§ Work order
The required result is a copy of each line below in which "highest" appears.

[Records from a dataset]
****

Calculated properties

## CrW3 (space group No. 225)
GGA-PBEsol results
density of states within about 0.4 eV of the Fermi level: 0.566 states/eV per atom
shear modulus (Hill average): 143.2 GPa
Young's modulus (Hill average): 372.1 GPa
highest zone-centre vibration of the computed cell: 252.6 cm⁻¹
energy of mixing from Cr and W in the Im-3m structure: 63.03 meV/atom
Poisson's ratio (Hill average): 0.299

## rock-salt ZrN (space group Fm-3m)
DFT-LDA results
density of states within about 0.4 eV of the Fermi level: 0.318 states/eV per atom

## AlB2-type scandium diboride (space group No. 191)
TPSS results
density of states within about 0.4 eV of the Fermi level: 0.285 states/eV per atom

## simple cubic bismuth
WC results
remark: doubtful
density of states within about 0.4 eV of the Fermi level: 0.608 states/eV per atom

## alpha-aluminum
GGA-PBE results
density of states within about 0.4 eV of the Fermi level: 0.423 states/eV per atom

## pyrite-type gold diantimonide, P = 4 GPa
GGA-PBEsol results
density of states within about 0.4 eV of the Fermi level: 0.392 states/eV per atom
shear modulus (Hill average): 31.65 GPa
Young's modulus (Hill average): 86.47 GPa
elastic constant C11: 163.2 GPa
elastic constant C12: 79.74 GPa
elastic constant C44: 26.27 GPa

## L12 ZrAl3 (space group Pm-3m)
LAK results
remark: doubtful
density of states within about 0.4 eV of the Fermi level: 0.419 states/eV per atom

## HfZr3N4 (space group Pm-3m)
WC results
density of states within about 0.4 eV of the Fermi level: 0.321 states/eV per atom

## Mo (space group Im-3m)
GGA-PBE results
density of states within about 0.4 eV of the Fermi level: 0.663 states/eV per atom

## CuAgBr2 (space group No. 123)
GGA-PBEsol results
density of states within about 0.4 eV of the Fermi level: 0.241 states/eV per atom
shear modulus (Hill average): 12.14 GPa
Young's modulus (Hill average): 34.07 GPa
highest zone-centre vibration of the computed cell: 164.5 cm⁻¹
Poisson's ratio (Hill average): 0.403
longitudinal speed of sound in a polycrystal: 3.360 km/s

## D022 tantalum trialuminide
RPBE results
density of states within about 0.4 eV of the Fermi level: 0.198 states/eV per atom

## B1 niobium carbide
PBEsol+SOC results
density of states within about 0.4 eV of the Fermi level: 0.361 states/eV per atom

## rock salt scandium arsenide (space group No. 225)
DFT-LDA results
density of states within about 0.4 eV of the Fermi level: 0.154 states/eV per atom
shear modulus (Hill average): 60.10 GPa
Young's modulus (Hill average): 150.0 GPa
elastic constant C11: 228.3 GPa
elastic constant C12: 34.59 GPa
elastic constant C44: 43.22 GPa

## body-centered cubic tantalum
r2SCAN meta-GGA results
density of states within about 0.4 eV of the Fermi level: 1.252 states/eV per atom

## KBa3 (space group No. 225)
DFT-LDA results
density of states within about 0.4 eV of the Fermi level: 1.554 states/eV per atom
energy of mixing from K and Ba in the Im-3m structure: 125.2 meV/atom

## Fe (space group Fm-3m)
AM05 results
remark: doubtful
density of states within about 0.4 eV of the Fermi level: 1.607 states/eV per atom

## C14 YOs2
GGA-PBEsol results
density of states within about 0.4 eV of the Fermi level: 0.927 states/eV per atom

## RuSiO4 (space group I41md)
DFT-LDA results
density of states within about 0.4 eV of the Fermi level: 0.331 states/eV per atom
energy of mixing from SiO2 and RuO2 in the P42/mnm structure: 80.38 meV/atom

## B2 ruthenium aluminide
r2SCAN meta-GGA results
density of states within about 0.4 eV of the Fermi level: 0.738 states/eV per atom

## NaCl-type lutetium nitride
GGA-PBE results
density of states within about 0.4 eV of the Fermi level: 0.039 states/eV per atom

## Pd3Rh (space group No. 221)
DFT-LDA results
density of states within about 0.4 eV of the Fermi level: 1.665 states/eV per atom

## CaLa3 (space group No. 221)
r²SCAN+D4 results
density of states within about 0.4 eV of the Fermi level: 1.562 states/eV per atom
energy of mixing from Ca and La in the Fm-3m structure: 83.79 meV/atom

## LaRu3B2 (space group No. 191)
LDA (VWN) results
density of states within about 0.4 eV of the Fermi level: 0.746 states/eV per atom

## Ni3PtAl4 (space group No. 229)
SCAN results
density of states within about 0.4 eV of the Fermi level: 0.413 states/eV per atom

## rhodium (Rh) (space group No. 225)
GGA-PBEsol results
density of states within about 0.4 eV of the Fermi level: 1.348 states/eV per atom
shear modulus (Hill average): 174.5 GPa
Young's modulus (Hill average): 437.8 GPa
elastic constant C11: 473.1 GPa
elastic constant C12: 209.0 GPa
elastic constant C44: 210.4 GPa
expt.: shear modulus 149 GPa, Young's modulus 379 GPa (293 K, low reliability), C11 413 GPa (fcc, 300 K), C12 194 GPa (single crystal), C44 184 GPa (single crystal)

## CaPd2P2 (space group Fmmm)
WC results
density of states within about 0.4 eV of the Fermi level: 0.375 states/eV per atom

## titanium aluminide (TiAl) (space group No. 187), (3,3) superlattice
r2SCAN meta-GGA results
density of states within about 0.4 eV of the Fermi level: 0.855 states/eV per atom
Drude plasma energy (mean over directions): 4.390 eV
Drude plasma energy (in the basal plane): 4.887 eV
Drude plasma energy (along c): 3.168 eV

****

§ Answer
highest zone-centre vibration of the computed cell: 252.6 cm⁻¹
highest zone-centre vibration of the computed cell: 164.5 cm⁻¹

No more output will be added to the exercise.